Thin MoS2 nanosheets grafted MOFs-derived porous Co–N–C flakes grown on electrospun carbon nanofibers as self-supported bifunctional catalysts for overall water splitting

Abstract

Active and stable non-precious metal electrocatalysts are critical for the large-scale production of hydrogen/oxygen. Herein, a facile strategy for the in situ growth of MOFs combined with carbonization and subsequent solvothermal treatment for the rational design of thin MoS₂ nanosheets grafted Co–N–C flakes (CoNC@MoS₂) and grown on electrospun carbon nanofibers (CNFs) as bifunctional electrocatalysts for both hydrogen and oxygen evolution reactions (HER/OER) is reported. Binder-free CoNC@MoS₂/CNF films exhibited unique hierarchical architectures with interconnected vine-like CNFs, which imparted favorable flexibility and satisfactory electrical conductivity to the self-supported electrocatalysts for electrochemical reactions. Due to the synergistic effect of the CoNC@MoS₂ hybrid nanostructures and fast mass-transport properties of porous carbons, the resultant CoNC@MoS₂/CNFs exhibited high catalytic activities and favorable stabilities for the HER and OER in a basic medium.
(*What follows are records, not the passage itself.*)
Relaxed structures from a DFT study of one Xe atom in amorphous SiOCN with 11% H (modelled as Si40O40N18C10H14)

They can include metastable forms, forms that only their symmetry keeps from distorting, and reference structures, such as a clean host or a free molecule. Many lattices were held, and may come from another functional. Learned potentials proposed many of the starting structures, and made any amorphous part.

A cell of the film with one added Xe (10 C, 14 H, 18 N, 40 O, 40 Si and 1 Xe atoms), relaxed in r2SCAN+rVV10:
123
Lattice="11.5978 0.2171 0.1081 0.2184 11.4868 0.0479 0.108 0.0469 11.7764" pbc="T T T"
O 9.175 3.083 0.169
Si 2.883 4.29 0.215
Si 4.7 10.067 0.193
N 6.405 10.664 0.204
Si 7.192 6.741 0.29
O 1.502 5.146 0.423
Si 4.392 6.989 0.409
O 4.778 1.937 0.732
N 8.31 5.552 0.816
O 11.501 2.377 0.971
Si 6.087 2.807 1.117
O 5.851 6.922 1.212
O 3.052 7.189 1.247
O 7.148 1.59 1.424
Si 7.109 11.465 1.631
O 3.201 3.76 1.718
Si 0.527 5.597 1.663
O 4.048 9.784 1.662
O 11.708 7.396 1.811
N 10.836 4.702 2.055
O 8.606 10.912 2.099
Si 9.165 5.13 2.229
O 5.794 3.857 2.347
Si 11.362 3.092 2.47
O 8.382 3.822 2.829
Si 2.774 6.902 2.807
O 10.824 9.481 2.902
O 6.119 11.27 2.918
O 1.227 2.817 3.09
Si 2.417 3.946 3.12
C 1.6 5.54 3.135
Si 0.359 8.119 3.051
O 8.155 8.619 3.088
Si 3.51 9.546 3.208
Si 9.238 9.854 3.155
O 9.236 6.338 3.302
O 4.239 6.456 3.326
N 2.094 8.458 3.26
O 4.609 1.977 3.379
H 2.47 0.41 3.473
O 10.352 2.467 3.591
H 5.856 9.227 3.563
Si 5.067 3.476 3.765
Si 4.838 0.487 3.909
C 3.372 11.189 4.006
Si 8.216 7.312 4.076
Si 8.884 3.002 4.151
C 5.018 8.869 4.167
N 3.576 4.089 4.376
H 7.997 0.679 4.526
N 6.828 6.381 4.482
Si 5.228 7.086 4.454
O 11.631 7.451 4.548
Si 0.769 5.777 4.729
O 9.344 10.361 4.717
C 8.126 1.601 5.088
N 6.138 3.608 5.092
H 5.088 9.401 5.127
H 3.059 11.072 5.051
O 11.391 4.778 5.336
O 5.523 0.759 5.372
N 8.741 4.284 5.351
O 8.811 7.949 5.433
Si 7.159 4.972 5.561
H 8.92 1.378 5.818
Si 6.477 2.024 5.84
Si 3.484 5.114 5.789
O 1.953 5.715 5.881
N 4.514 6.506 5.909
Si 9.366 9.367 6.014
Si 10.079 4.649 6.301
H 11.781 8.755 6.436
O 9.858 6.124 6.857
O 6.48 8.142 6.965
C 10.863 8.891 7.009
O 3.974 4.208 7.055
O 8.302 9.952 7.125
Si 5.521 6.845 7.248
C 6.695 5.384 7.398
N 6.083 2.361 7.482
O 10.17 3.516 7.497
Si 5.461 3.982 7.741
H 11.049 9.637 7.793
Si 10.324 7.307 7.877
Si 7.53 8.829 8.025
H 0.62 5.76 8.302
O 4.722 7.327 8.603
C 8.747 7.645 8.808
N 11.458 6.454 8.891
Si 6.638 1.672 8.973
Si 9.49 3.232 8.981
Si 7.805 5.984 8.956
O 8.069 2.461 9.088
O 7.124 0.17 9.246
O 5.107 4.171 9.301
H 11.532 2.114 9.371
N 6.589 9.27 9.411
C 9.024 4.843 9.78
H 9.75 10.63 9.79
N 10.684 2.317 9.896
Si 5.59 7.945 9.874
O 5.351 1.746 9.959
H 2.764 3.134 9.992
Si 10.61 5.769 10.215
C 6.593 6.395 10.36
Xe 1.273 9.169 10.391
Si 7.362 10.475 10.427
Si 9.187 8.262 10.576
C 9.22 10.109 10.592
Si 5.594 4.888 10.656
N 3.009 2.914 10.959
O 11.349 4.583 11.047
Si 4.199 1.614 11.1
O 10.313 7.156 11.055
H 2.943 11.247 11.085
N 4.687 8.492 11.213
N 3.936 11.432 11.217
Si 10.835 3.058 11.444
Si 8.295 4.312 11.429
N 6.656 3.799 11.521
N 4.218 5.453 11.493
H 9.603 10.467 11.555
O 8.082 8.179 11.811

A cell of the film (10 C, 14 H, 18 N, 40 O and 40 Si atoms), relaxed in r2SCAN+rVV10:
122
Lattice="11.5978 0.2171 0.1081 0.2184 11.4868 0.0479 0.108 0.0469 11.7764" pbc="T T T"
O 9.182 3.072 0.135
Si 2.887 4.267 0.178
Si 4.698 10.042 0.151
N 6.405 10.642 0.163
Si 7.194 6.727 0.251
O 1.508 5.123 0.39
Si 4.388 6.971 0.364
O 4.781 1.911 0.687
N 8.311 5.538 0.782
O 11.508 2.36 0.931
Si 6.09 2.783 1.073
O 5.849 6.914 1.167
O 3.052 7.167 1.208
O 7.151 1.566 1.379
Si 0.533 5.579 1.627
O 4.055 9.761 1.624
Si 7.112 11.442 1.591
O 3.208 3.738 1.681
O 11.715 7.377 1.778
N 10.841 4.685 2.016
O 8.61 10.89 2.059
Si 9.17 5.113 2.192
O 5.799 3.832 2.305
Si 11.368 3.075 2.431
O 8.388 3.804 2.792
Si 2.781 6.881 2.77
O 10.83 9.461 2.869
O 6.125 11.249 2.879
Si 0.366 8.1 3.016
O 1.233 2.797 3.051
Si 2.424 3.926 3.083
C 1.606 5.52 3.099
O 8.162 8.598 3.05
Si 9.244 9.834 3.117
N 2.102 8.437 3.225
Si 3.518 9.524 3.17
O 4.615 1.955 3.339
O 9.246 6.319 3.268
O 4.247 6.436 3.285
H 2.478 0.388 3.431
H 5.864 9.21 3.527
O 10.358 2.449 3.552
Si 5.074 3.454 3.725
Si 4.844 0.467 3.871
Si 8.225 7.293 4.04
C 3.379 11.169 3.966
Si 8.891 2.984 4.114
C 5.025 8.849 4.13
N 3.584 4.069 4.337
N 6.837 6.361 4.443
Si 5.237 7.065 4.413
H 8 0.661 4.481
O 11.641 7.432 4.515
Si 0.777 5.758 4.695
O 9.347 10.343 4.679
C 8.132 1.581 5.046
H 3.065 11.053 5.01
N 6.145 3.588 5.053
H 5.094 9.378 5.091
O 5.529 0.739 5.333
N 8.749 4.264 5.314
O 11.398 4.762 5.305
O 8.821 7.932 5.396
Si 7.167 4.952 5.522
H 8.927 1.352 5.774
Si 6.484 2.004 5.801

When acting as electrocatalytic electrodes for overall water splitting, CoNC@MoS₂/CNF films displayed a low overpotential of 1.62 V to generate a current density of 10 mA cm⁻² with remarkable stability at different voltages for 200 000 s, and even outperformed Pt/C–RuO₂ electrode in high current density water electrolysis. This study highlights the rational design of hybrid nanostructures based on MOFs and CNFs as efficient self-supported electrocatalysts, opening new possibilities for the fabrication of functional free-standing materials in energy chemistry.